Marriage Is A Gamble

Since I didn’t like football, my husband tricked me into enjoying it. He introduced me to sports-betting, and now I know excessive details about every NFL wide receiver, including how to pronounce Equanimeus St. Brown. 

                       (Seynt Broun)

I can understand why people get addicted to gambling despite it being a system designed for “the house to win”. With skill and research, people can learn how to make good bets, but certainty is impossible. Try betting on a running back getting over seventy rushing yards, then watch him injured five minutes in. 


When money is lost, there’s an urge to win it back immediately, especially if the loss is by one measly point. That feeling of being so close is pure frustration. Gambling sites regularly reward players by giving them back their money- in the form of free bets. It’s a downward spiral with a win here and there for the sake of intermittent reinforcement. Like being a kid with a drunk parent who occasionally takes them to the zoo.  


One would think with my history of addiction, this would be a problem for me. In fact, the first time I lost $5, I flipped my lid, said I was a degenerate, then locked my account until January. After a few days, I wondered if I had overreacted. Jason informed me that I hadn’t lost money. I had deposited $5, won $10, then lost a $5 bet. 


In response, I found some sanity and a better site. We use the same account and set limits on how much we are allowed to deposit per week. Mine is a cool $25. I bet $5 per NFL game I watch. That’s Monday and Thursday nights, and three games on Sunday. Thanks to the reliability of Tom Brady, I win about one out of every five bets. Most weeks, I break even, but sometimes I’ll make an extra $1.25 to $8. It sounds like a waste of time, but people do all kinds of weird things to spice up their marriages, and we have no use for a pool boy.  


As far as triggering addiction, oh yes, it definitely has, but not to gambling. I’m getting my jimmies off the sweet rush of being right.
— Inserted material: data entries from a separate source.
{"formula": "cubic ScZrIrPd", "sg": "F4̄3m", "xc": "ML-DFT-r2SCAN", "heat of formation [eV per atom]": -0.90}
{"formula": "tetragonal ScVO₄(110)/cubic CaO(100) stack", "xc": "ML-r2SCAN+rVV10 with HSE06 band edges", "VBO (ScVO₄ relative to CaO) [eV]": -2.59}
{"formula": "A15 Nb₃Au(111) on cubic Lu₂O₃(100)", "xc": "ML-r2SCAN+rVV10", "remark": "this method failed a lab check", "work per unit area to separate the interface into two free surfaces [J/m2]": 2.55}
{"formula": "orthorhombic Y₁₁Pd₄Al₉", "sg": "Cmmm", "case": "single Pd ↔ Y site swap, charge: 0", "xc": "ML-DFT-r2SCAN", "formation energy of a close antisite pair [eV]": 1.97}
{"formula": "CdSe(0001̄)/VGe₂ interface", "xc": "ML-r2SCAN with HSE06 band edges", "remark": "this method failed a lab check", "E_c − E_F at the interface [eV]": 0.09}
{"formula": "orthorhombic CaMnGe", "sg": "Pbcn", "case": "temperature: 300 K", "xc": "ML-DFT-r2SCAN", "κ_L (isotopically pure) [W/m·K]": 4.9}
{"formula": "orthorhombic Ac₅Y₃O₁₂", "sg": "I2₁2₁2₁", "xc": "ML-DFT-r2SCAN", "remark": "without LO-TO splitting", "highest optical phonon frequency at Γ [cm⁻¹]": 547}
{"formula": "CrB-type NiB(010)/cubic NaF(100) Schottky contact", "xc": "ML-r2SCAN+rVV10 with HSE06 band edges", "remark": "this method failed a lab check", "E_c − E_F at the interface [eV]": 4.20}
{"formula": "interface of Al₀.₃₁₂₅Ga₀.₆₈₇₅Sb with AlAs₀.₆₈₇₅P₀.₃₁₂₅, strained to InP (110)", "xc": "ML-HSE06 with spin–orbit coupling", "remark": "this method failed a lab check", "VBO (Al₀.₃₁₂₅Ga₀.₆₈₇₅Sb relative to AlAs₀.₆₈₇₅P₀.₃₁₂₅) [eV]": 1.28}
{"formula": "rhombohedral Rh₆LaGe₁₇", "sg": "R3m", "xc": "ML-DFT-r2SCAN", "heat of formation [eV per atom]": -0.33}
{"formula": "a-SiO₂/(V,B)O_x/a-HfO₂ (V:B = 75:25 in the interlayer)", "xc": "ML-DFT-r2SCAN", "remark": "a learned potential made the glass; this method failed a lab check; the HfO2 is largely crystalline", "gate threshold voltage shift [V]": -0.206}
{"formula": "ZrRuSi on AlN(0001)", "xc": "ML-r2SCAN with HSE06 band edges", "remark": "this method failed a lab check", "E_c − E_F at the interface [eV]": 2.68}
{"formula": "monoclinic Ca₉FeMo₂N₁₁", "sg": "C2/m", "xc": "ML-DFT-r2SCAN", "heat of formation [eV per atom]": -1.08}
{"formula": "BaAgP3O9", "sg": "P212121", "xc": "ML-r2SCAN0", "remark": "without LO-TO splitting", "highest optical phonon frequency at Γ [cm⁻¹]": 1327}
{"formula": "Al0.125Ga0.875As/GaAs on AlP(001)", "xc": "ML-HSE06 with spin–orbit coupling", "remark": "this method failed a lab check", "VBO (Al₀.₁₂₅Ga₀.₈₇₅As relative to GaAs) [eV]": -0.08}
{"formula": "orthorhombic CaPbMgSnSi₄", "sg": "Pmmm", "xc": "ML-r2SCAN+rVV10", "modulus of rigidity [GPa]": 31.5}
{"formula": "rhombohedral AgYS₂", "sg": "R3̄", "xc": "ML-DFT-r2SCAN", "static dielectric constant κ": 16.9}
{"formula": "interface between Ir(001) and zircon-type YVO₄(110)", "xc": "ML-r2SCAN+rVV10 with HSE06 band edges", "E_c − E_F at the interface [eV]": 0.75}
{"formula": "tetragonal BaMg₂WN₄ (001)", "sg": "I4̄2m", "xc": "ML-r2SCAN+rVV10", "surface energy σ [J/m2]": 1.41}
{"formula": "tetragonal Os₄CoGe₃ (111)", "sg": "P4/mmm", "xc": "ML-DFT-r2SCAN", "surface energy σ [J/m2]": 1.61}
{"formula": "rhombohedral Pd₃GeO₈", "sg": "R3̄m", "xc": "ML-DFT-HSE06", "estimated energy band gap [eV]": 2.97}
{"formula": "hexagonal In₂BAs₃O₁₂", "sg": "P6₃/m", "xc": "ML-r2SCANh", "electronic part of the relative permittivity (ε_el)": 2.86}
{"formula": "tetragonal Gd₂Lu₂Ti₃O₁₂", "sg": "I4/mmm", "xc": "ML-DFT-r2SCAN", "hole effective mass m_h* [m0]": 2.22}
{"formula": "monolayer WSSe (Se side down) on CoSi2(111)", "xc": "ML-r2SCAN+rVV10", "energy per unit area to separate the interface into unrelaxed slabs [J/m2]": 0.37}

Estimates, from a fitted model

For each compound: ML-estimated Debye temperature [kelvin]; ML-estimated formation enthalpy [eV/atom]; ML-estimated melting temperature [K]; ML-estimated highest zone-centre phonon frequency [cm⁻¹]
La1 O1 Pt3 | 241 -1.45 1946 397
Au0.07Pt3.93Si (P4/nmm) | 245 -0.41 1605 372
Li1 P1 Sr1 | 384 -1.11 1585 389
H6C6BrClO2 | 240 -0.23 408 3361
Ca1 Ga2 Ge2 | 319 -0.39 1027 251
Ba1 Bi4 Mg6 Se2 Te13 | 185 -0.74 1072 236
Ca2 O6 Os1 Tm1 (P2$_{1}$/c, monoclinic) | 455 -2.81 2144 785
Hf1 Nb1 Pt1 | 246 -0.73 2229 237
Ga2 Ge3 Ni3 O12 | 573 -1.86 1828 840
Ba1 Pb9 Ta2 | 117 -0.09 936 133
Ba4 Ga2 Sm1 (P2$_{1}$/c, monoclinic) | 133 -0.35 867 142
Nd1 Ni1 Sb1 | 260 -0.96 1587 197
Ca1 Ni1 Si3 | 490 -0.47 1417 384
Ti0.94Zr0.06W2O8 | 338 -2.48 1612 1046
CaAl0.85Ga0.15Ge | 312 -0.53 1286 367
Ba3 Hg4 S7 | 186 -1.19 1213 321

amorphous Mo49Si46O5 at 2.418 g/cm³ | ML-r²SCAN+rVV10 (remark: a learned potential made the glass) | E_form: -0.09 eV atom⁻¹
Ba2NiGe2 (C2/m) | ML-r²SCAN | estimated E_gap: 0.00 eV
Cd₃Sc₂K₃BTe₉ (No. 28), neutral tellurium monovacancy, Te-rich | ML-r²SCAN | ΔEf: 2.06 eV
bilayer WO2Br2 | ML-r²SCAN+rVV10 (remark: this method failed a lab check) | work of separation W_sep: 0.236 J m-2
Hf₃Lu₂ (No. 67) | ML-r²SCAN | estimated E_gap: 0.00 eV
GeSb2S6 (P-1), (001) surface, from the bulk band edges | ML-r²SCAN | valence band maximum below the vacuum level: 6.02 eV
c-BN(001) with a ScIr₂ overlayer | ML-r²SCAN with HSE06 band edges (remark: this method failed a lab check) | n-type Schottky barrier height: 3.77 eV
Pt₃Sb electrode on a-Al₂O₃, with 4.5 O/nm² at the interface | ML-r²SCAN (remark: a learned potential made the glass; this method failed a lab check) | WF_eff: 5.86 eV
3C-SiC(100) with an IrSn overlayer | ML-r²SCAN with HSE06 band edges (remark: this method failed a lab check) | n-type Schottky barrier height: 0.75 eV
TiPdO₄ (No. 119) | ML-r²SCAN | formation energy from the elements: -1.79 eV atom⁻¹
NbRbO₂ (No. 194) | ML-r²SCAN | effective hole mass: 0.55 m₀
PtCuZn3 (C2/c) | ML-r²SCAN | plasma frequency: 6.77 eV
RbZn(BH4)3 (P63cm) | ML-r²SCAN | high-frequency relative permittivity: 2.29
Pt₂PdMn₃S₁₂ (No. 160) | ML-HSE06+D3 | estimated E_gap: 0.00 eV
MgP2O5 (C2), Mg and P on each other's sites, charge: 0 | ML-r²SCAN+U | formation energy of a close antisite pair: 2.84 eV
Sc2Bi5Mo3S8O12 (P-1) | ML-r²SCAN | estimated E_gap: 0.05 eV
amorphous Si72B18W10 at 2.215 g/cm³ | ML-r²SCAN (remark: a learned potential made the glass) | εs: 19.2
RuSi₂ (No. 64), (001) facet | ML-r²SCAN+D4 | valence band maximum below the vacuum level: 4.89 eV
NiMg₅Nd (No. 63) | ML-r²SCAN | formation energy from the elements: -0.13 eV atom⁻¹
Pd₃LaSi₂ (No. 194) | ML-r²SCAN | Drude plasma frequency calculated with r2SCAN: 4.90 eV
Bi(0001)/PdCoO₂(01−12) | ML-r²SCAN+rVV10 (remark: this method failed a lab check) | W_sep: 0.84 J m-2
HfMo2Al4 (I4/mmm) | ML-r²SCAN | formation energy from the elements: -0.38 eV atom⁻¹
Pb4ScNb3O13 (R3m) | ML-r²SCANh | formation energy from the elements: -2.45 eV atom⁻¹
Sn₂NbNiLa (No. 129) | ML-HSE06 | estimated E_gap: 0.00 eV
P42/mnm TiO2(100) on Cm AlGa3N4(010) [wurtzite (11-20)] by ML-r²SCAN+rVV10 with HSE06 band edges → VBM of TiO2 relative to AlGa3N4 -0.86 eV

K8Hf2Sc3Bi3Se17 (No. 143) / ML-r2SCAN+rVV10 / effective mass of a hole (m*h) 1.0 m_0
Sb2O5 (Pbam) / ML-r2SCAN / effective mass of a hole (m*h) 3 m_0
AgPtIO6 (No. 194) / ML-r2SCAN / effective mass of a hole (m*h) 2.9 m_0
Cs4SrHf2HgI10Br4 (No. 148) / ML-r2SCAN+rVV10 / effective mass of a hole (m*h) 2.3 m_0
V2SiO6 (No. 58) / ML-r2SCAN+U / effective mass of a hole (m*h) 5 m_0
PbSc2Se2Cl2 (No. 12) / ML-r2SCAN+rVV10 / effective mass of a hole (m*h) 1.0 m_0
In2W2O7(SeO3)2·H2O (No. 15) / ML-r2SCAN / effective mass of a hole (m*h) 6 m_0
Cr3SeAt7 (P3m1) / ML-r2SCAN+rVV10 / effective mass of a hole (m*h) 1.3 m_0
Ge3As2Te6 (No. 166) / ML-r2SCAN / effective mass of a hole (m*h) 0.16 m_0
YTaNb2O6 (No. 63) / ML-r2SCAN / effective mass of a hole (m*h) 0.8 m_0
LaAcBe2O5 (No. 9) / ML-r2SCAN / effective mass of a hole (m*h) 2.1 m_0
Rb8Bi3Sb21Se40 (No. 4) / ML-r2SCAN+rVV10 / effective mass of a hole (m*h) 2.3 m_0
{"compound": "BaIn2Te4", "space_group": "Cccm", "system": "K_Ba", "method": "ML-hybrid DFT (HSE06)", "remark": "further charges may be stable", "(-/0) acceptor level above the valence band [eV]": 0.06}
{"compound": "MgBeS2", "space_group": "I-42d", "system": "Co_Mg", "method": "ML-r²SCAN with HSE06 band edges", "remark": "further charges may be stable", "(-/0) acceptor level above the valence band [eV]": 3.38}
{"compound": "CaB4Se7", "space_group": "Pmn21", "system": "Nb on B's site", "method": "ML-hybrid DFT (HSE06)", "remark": "further charges may be stable", "(-/0) acceptor level above the valence band [eV]": 2.19}
{"compound": "ZnSe", "space_group": "P63mc", "system": "Li_Zn", "method": "ML-hybrid DFT (HSE06)", "remark": "further charges may be stable", "(-/0) acceptor level above the valence band [eV]": 0.09}
{"compound": "Al2CS", "space_group": "P-4m2", "system": "Mg on Al's site", "method": "ML-DD-RSH-CAM", "remark": "further charges may be stable", "(-/0) acceptor level above the valence band [eV]": 1.06}
{"compound": "YSc3Se6", "space_group": "P21/m", "system": "Si_Sc", "method": "ML-hybrid DFT (HSE06)", "remark": "further charges may be stable", "(-/0) acceptor level above the valence band [eV]": 1.12}
{"compound": "Ba3AgBiO6", "space_group": "R-3c", "system": "interstitial Bi", "method": "ML-r²SCAN with HSE06 band edges", "remark": "further charges may be stable", "(-/0) acceptor level above the valence band [eV]": 2.29}
{"compound": "ordered Ga1.75Al0.25O3", "space_group": "P-1", "system": "vanadium substituting for Al", "method": "ML-r²SCAN with HSE06 band edges", "remark": "further charges may be stable", "(-/0) acceptor level above the valence band [eV]": 4.40}
{"compound": "In3AlSb4", "space_group": "P-43m", "system": "Mg on Al's site", "method": "ML-r²SCAN+rVV10 with HSE06 band edges", "remark": "further charges may be stable", "(-/0) acceptor level above the valence band [eV]": 0.03}
{"compound": "Ga7YN8", "space_group": "Cm", "system": "N_Y", "method": "ML-r²SCAN with HSE06 band edges", "remark": "further charges may be stable", "(-/0) acceptor level above the valence band [eV]": 2.27}
{"compound": "Cs2Zr(BO3)2", "space_group": "R-3m", "system": "Te_Zr", "method": "ML-hybrid DFT (HSE06)", "remark": "further charges may be stable", "(-/0) acceptor level above the valence band [eV]": 3.65}
{"compound": "La2YTaO7", "space_group": "Cmcm", "system": "Mn on Y's site", "method": "ML-r²SCAN with HSE06 band edges", "remark": "further charges may be stable", "(-/0) acceptor level above the valence band [eV]": 2.44}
ML-DFT-r2SCAN gives Ca-Au-Si glass (23 at.% Au and 12 at.% Si, balance Ca) (remark: a learned potential made the glass) a per-atom formation energy of -0.34 eV atom⁻¹.
ML-DFT-r2SCAN predicts that Co-B-Fe-P glass (26 at.% B, 16 at.% Fe and 10 at.% P, balance Co) (remark: a learned potential made the glass) has a ρ of 7.50 g/cm^3.
ML-r2SCAN+rVV10 with HSE06 band edges gives Pm-3m HfIr3(110) on Pnma CaZrO3(010), coincidence cell 4 (remark: this method failed a lab check) an Ec − EF at the interface of 2.17 eV.
ML-r2SCAN+rVV10 predicts that Na(110) on Zr-ended SrZrO3(101) (orthorhombic perovskite structure) (remark: this method failed a lab check) has an ideal work of separation of 0.74 J/m².
ML-r2SCAN+rVV10 gives an Im-3m Fe(111)/P-3m1 Ge2Sb2Te5(0001) junction (remark: this method failed a lab check) an ideal work of separation of 1.92 J/m².
ML-DFT-r2SCAN predicts that Mn4Al3Sn (space group P4/nmm) has a predicted band gap of 0.00 eV.
ML-DFT-r2SCAN gives the Ag(La) alloy at 800 K a grain boundary segregation free energy of -0.89 eV.
ML-r2SCAN+rVV10 with HSE06 band edges gives the Fm-3m SrF2(110)/P42/mmc PtS(101) heterojunction a valence band offset Ev(SrF2) − Ev(PtS) of -4.39 eV.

# Estimates from a network trained on simulations for materials that may not exist (not simulated directly)

Within ML-r2SCAN with HSE06 band edges, Y3Au2 on Si(001) (remark: this method failed a lab check) is found to have an E_c − E_F at the interface of 0.13 eV.
Within ML-HSE06 with spin–orbit coupling, the Hg0.5Cd0.3125Mg0.1875Se/InGaSb (In fraction 0.6875) heterojunction, strained to GaSb (001) (remark: this method failed a lab check) is found to have a conduction band step from Hg0.5Cd0.3125Mg0.1875Se to In0.6875Ga0.3125Sb of 0.70 eV.
A Sn atom occupying a Bi lattice site (Sn_Bi) in triclinic BiVO4 (bismuth vanadate) (P-1, triclinic) was studied in an ML model of the study of a defect (r2SCAN, against HSE06's band edges) (remark: further charges may be stable), where its formation energy of the defect with the Fermi level at mid-gap, under growth conditions that favour it equals 0.92 eV.
Within ML-r2SCAN, a Ga3Y gate on amorphous Al2O3 (remark: a learned potential made the glass) is found to have an ideal work of separation with unrelaxed surfaces of 1.47 J m⁻².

There’s no greater euphoria in a marriage than being proven correct. Jason’s head is filled with sports knowledge and strategy. He’s excellent at poker and winning arguments against people who aren’t me. However, I am a wife. I run the house, and the house always wins. As the children sleep, I read stats, weather reports, injury lists, and game predictions. Then I make betting lists based on where teams will fall short. I’ll bet that they won’t get 20 points, and the quarterback will throw an interception. I’m my mother’s daughter, so my eyes are adapted to fault finding. If I tell my handsome expert husband that he’s expecting too many receiving yards on a windy day, then it’s dopamine city if I’m right. If you haven’t gotten to tell your spouse to suck fat donkey balls, then you haven’t truly lived.


Jason thinks it’s mean to bet for a team to score under a certain amount of points because then I’m cheering against them. I told him that if they prove me wrong, then I’m happy for them. Like when I bet against his beloved Lions and thought I was going to make a cool seventy cents because they never win. That day, they accidentally won, and Jason was so happy he cried. So, it’s like I paid five dollars for his ephemeral joy, and that’s a bargain.


Not only am I bonding with my husband, the children have stopped sobbing when we put a football game on. They enjoy cheering with us. Yesterday, Zach jumped up and down with me chanting, “Cover the spread! Cover the spread!” Their favorite cheers are raising their arms over their heads, yelling, “Touchdown!” and throwing pillows while shouting “F*cking ___, I’ll burn down your childhood home.”


I’m still learning how to lose graciously. Jason consoles me and says I made excellent bets, but we can’t predict things. He has explained that the best gamblers still lose most of the time, just their wins cover their losses, and that’s what I’m doing. Easy for him to say. He got a $200 free gambling credit ages ago and has been playing off of it ever since. I cashed out this week with $8 extra dollars and $24 in free bets. According to him, that’s really good. No, “really good” is being invited by the sportsbook  site to enjoy a Steelers game from their luxury suite at the stadium, with our own private bathroom and gourmet spread. Jason got to bring a guest, and I wasn’t even his first choice, reason being, “…but you don’t even like football.”